There is much to talk and discuss about the anti-propaganda paradigm, because combating propaganda must be based on a very broad and complex approach, including laws, and education, and systematic monitoring, and actions, and institutions involved , international collaborations, and more ... It's no joke, because 95% of citizens have TV at home, 99% are watching TV daily because it's the cheapest form of entertainment, and 76% prefer movies dubbed in Russian language.  Media consumption takes a lot of habit, but it works like a supermarket. If we gradually change the quality and origin of the content, people will like to consume more quality and more natural products from our region.

At the same time, it is important to understand that Informational Security is not about being against Russia or other countries. It is about how we protect our state, the Republic of Moldova, and our citizens who form a multiethnic society from the influences of bad voters, about how we oppose those who want the Republic of Moldova not to develop democratically, who want people to be less educated in order to be able to easily manipulate them with misinformation and false news.
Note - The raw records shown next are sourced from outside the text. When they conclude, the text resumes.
Neither calculated nor measured, every value below is a machine-learned model's estimate of what the named method would find. Some random noise has been added.

For Ba on Ge's site next to C on Ge's site in diamond-cubic Ge (Fd-3m), the E_bind (neutral pair from neutral constituents, positive if bound) expected from surrogate HSE06 is 1.3 eV.
Within the surrogate r²SCAN+rVV10 approximation, the film-substrate work of separation (including relaxation, with the impurity remaining on the surface where it is more stable) for Ir(111) deposited over N at 0.14 monolayer coverage on ZrO2(-111) (baddeleyite type) (remark: this method failed a lab check: a work of adhesion's change between two substrates) takes the value about 1.2 J/m².
In surrogate r²SCAN+rVV10, the relaxed work of separation associated with the Ba(110)/β-NaFeO2-structured MgSiN2(100) boundary decorated with an amount of N equivalent to 1.50 ML (remark: this method failed its lab check) is 0.9 J/m².
For a nickel–cobalt defect pair (Ni_i–Co_i) in alpha-Al2O3 (R-3c), the pairing energy for neutral pair from neutral constituents (positive = bound) at the surrogate HSE06 level of theory is about 0.81 eV.
For a film of Sn(100) on B-type pentoxide-structured Ta2O5(100) with an amount of Cl equivalent to 0.50 ML at the interface (remark: this method failed a lab check: a work of adhesion's change between two substrates), the relaxed adhesion energy (work per area to split the interface, minimized over which surface keeps the impurity) at the surrogate r²SCAN+rVV10 level of theory is 0.4 J/m².
Here the relaxed separation work for Sb(0001) in contact with Zr-ended aluminium diboride-structured ZrB2(0001) across an interface containing B at an areal density of 9.6 nm^-2 (remark: not checked against measurements) is given by surrogate r2SCAN as 1.4 J/m².
Question: For the AgMg(110)/TiSi-ended Mn5Si3-structured Ti5Si3(10-11) interface after the addition of 9.8e14 atoms/cm² of O (remark: not checked against measurements), what is the work of separation (relaxed, with the impurity staying on whichever surface gives the lower energy) in surrogate r2SCAN? Answer: about 1.6 J/m².
Next is Sn(100) on TaN(10-10) (tungsten carbide type) with 4.0 atoms of Cr per square nanometre trapped beneath the film (remark: this method has passed no lab check, and failed one on pairs that react), where surrogate r²SCAN+rVV10 puts the relaxed separation work (lower of the values for leaving the impurity on the film or on the substrate) at 1.66 J/m².
With surrogate r2SCAN, the relaxed film-substrate work of separation for the Pt(111)/wolframite-structured InTaO4(-111) interface with 1.1e15 atoms/cm² of P (remark: not checked against measurements) is 0.32 J/m².
The surrogate r2SCAN result for the segregation energy of interstitial N at the interface of SiGe(100) with an overlayer of Tl (remark: an idealized interface) is -1.8 eV.

Estimated by a model fitted to DFT

crystal & space group & case & functional & remark & result \\
\hline
2H-WSe2 & P63/mmc & C on W's site next to Ti on W's site & estimated HSE06 & - & neutral complex dissociation energy 0.42 eV \\
4H-SiC & P6$_3$mc & C interstitial complexed with an interstitial vanadium atom & surrogate HSE06 & - & association energy (C$_{i}^{+1}$ + vanadium$_{i}^{+1}$ -> (C$_{i}$–vanadium$_{i}$)$^{+2}$, > 0 is attractive) 2.28 eV \\
β-Ga2O3 & - & Be_Ga-K_i pair & ML-HSE06 & - & binding energy (positive if they attract) (Be_Ga(0) + K_i(+1) → Be_Ga–K_i(+1)) 0.54 eV \\
β-Si3N4 & - & La_Si-Mn_i pair & ML-predicted HSE06 & shallow levels aren't counted & transition level above valence band (+1/0) 2.47 eV \\
alpha-quartz SiO2 & - & 1NN complex of Ba occupying one Si site with N at an interstitial site & estimated HSE06 & - & association energy for Ba_Si(-2) + N_i(-1) → Ba_Si–N_i(-3) -1.16 eV \\
wurtzite GaN & - & Sc on Ga's site next to Ta on Ga's site & ML-HSE06 & shallow levels aren't counted & ε(+2/+1) referenced to the valence band edge 2.44 eV \\
GeO2 & - & interstitially diffusing Mo [+6], rutile & estimated r2SCAN & - & hopping barrier for long-range diffusion 1.74 eV \\
2H-MoS2 & P63/mmc & nearest-neighbor pair of a H atom at an interstitial site and Mg at a Mo site & ML-HSE06 & - & E_B (neutral) 1.78 eV \\
zircon-type HfSiO4 & - & Sn-on-Si substitution adjacent to N occupying one O site & ML-estimated HSE06 & - & binding energy (positive if they attract) (between neutral defects) 0.32 eV \\
bixbyite In2O3 & Ia-3 & Nb at a site normally held by In in the first coordination shell of Al at a site normally held by In & ML-estimated HSE06 & - & energy lowering upon pairing, Al_In(0) + Nb_In(+2) → Al_In–Nb_In(+2) 0.11 eV \\
GaAs & F-43m & -5 state of Li_Ga + V_Ga complex, zinc-blende & ML-r2SCAN & - & energy barrier for diffusion (excluding formation) 1.82 eV \\
bulk hexagonal BN & - & Ni at an interstitial site as a nearest neighbour of the Ag-on-B substitution & ML-estimated HSE06 & - & complex binding energy with E_F at the valence band's top 1.48 eV \\
zircon, ZrSiO4 & - & Nb at a Zr site paired with interstitial Li & ML-estimated HSE06 & - & association energy for Nb_Zr(+1) + Li_i(+1) → Nb_Zr–Li_i(+2) -0.25 eV \\
hexagonal La2O3 & - & Zn at a La site next to a H atom at an interstitial site & estimated HSE06 & - & binding energy (positive if they attract) (Zn_La(0) + H_i(+1) → Zn_La–H_i(+1)) 0.68 eV \\
θ-Al2O3 & C2/m & P at a site normally held by Al next to interstitial Be & ML-HSE06 & - & energy lowering upon pairing, P_Al(0) + Be_i(+2) → P_Al–Be_i(+2) 1.09 eV \\
LiTaO3 & - & interstitial Zr atom with charge +4, rhombohedral & ML-predicted r2SCAN & - & migration energy 3.6 eV \\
Estimates for ideal, clean interfaces

## orthorhombic Nb5B6 (010) on a chalcopyrite ZnSnSb2 (100) substrate
ML-estimated r²SCAN+rVV10 results
remark: this method failed a lab check: work of separation
ideal work of separation (W_sep): 2.62 J/m^2

## Ruddlesden-Popper Ca3Ti2O7 (100) on a perovskite KMgH3 (100) substrate
ML-estimated r²SCAN+rVV10 results
ideal work of separation (W_sep): 0.47 J/m^2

A single section dealing with the Audiovisual Media Services Code is not sufficient. The print and online media must be part of this, too, within the limits in the spirit of the freedom and fairness of good international practices. The processes of implementation of the Informational Security Concept and Strategy should be started. We have to start working in this direction.

5. Professionalization of the media

Here is so much to talk about, thus the simplest conclusion is – we delete everything and start over... So I am just going to limit myself to a few aspects of what to do:

Educational programs should be adjusted in schools and other institutions, based on the most advanced theoretical and practical developments in the media field, able to respond, including, to the challenges and risks generated by the evolution of information technologies.

Policies should be developed, adopted and implemented in order to eliminate the current dissonance between teachers' competences and media challenges; to upgrade the educational infrastructure in line with the new educational objectives; increase the impact of training on media development; to optimize the ratio between educated persons - employed staff.

Periodically update the Nomenclature of Vocational Training Fields and Specializations in Higher Education.

To have a compulsory course of instruction in pre-university and university institutions in the field of media education.

Ensure ongoing multi-faceted monitoring of media activities and carry out a comprehensive annual assessment of media status.

There are at least another 15 actions needed to bring professionalization back in the direction that would generate change within two years.

Also important is the creation and functioning of a media ombudsmen. Very important is the creation of a responsible entity for coordination and implementation of the state media policies, being a consultative group, a new state institution or a Prime minister councilor. Somebody needs to assume responsibility for this.

I will stop here. Thank you for your patience in reading these thought. I promise to come back on other occasions, because there is a long list of aspects that need to be addressed, discussed and solved to turn the Moldovan media into a genuine, sustainable and independent industry, so that no one can attempt to usurp its dignity and freedom, and the interests of small groups do not prevail over the national interest.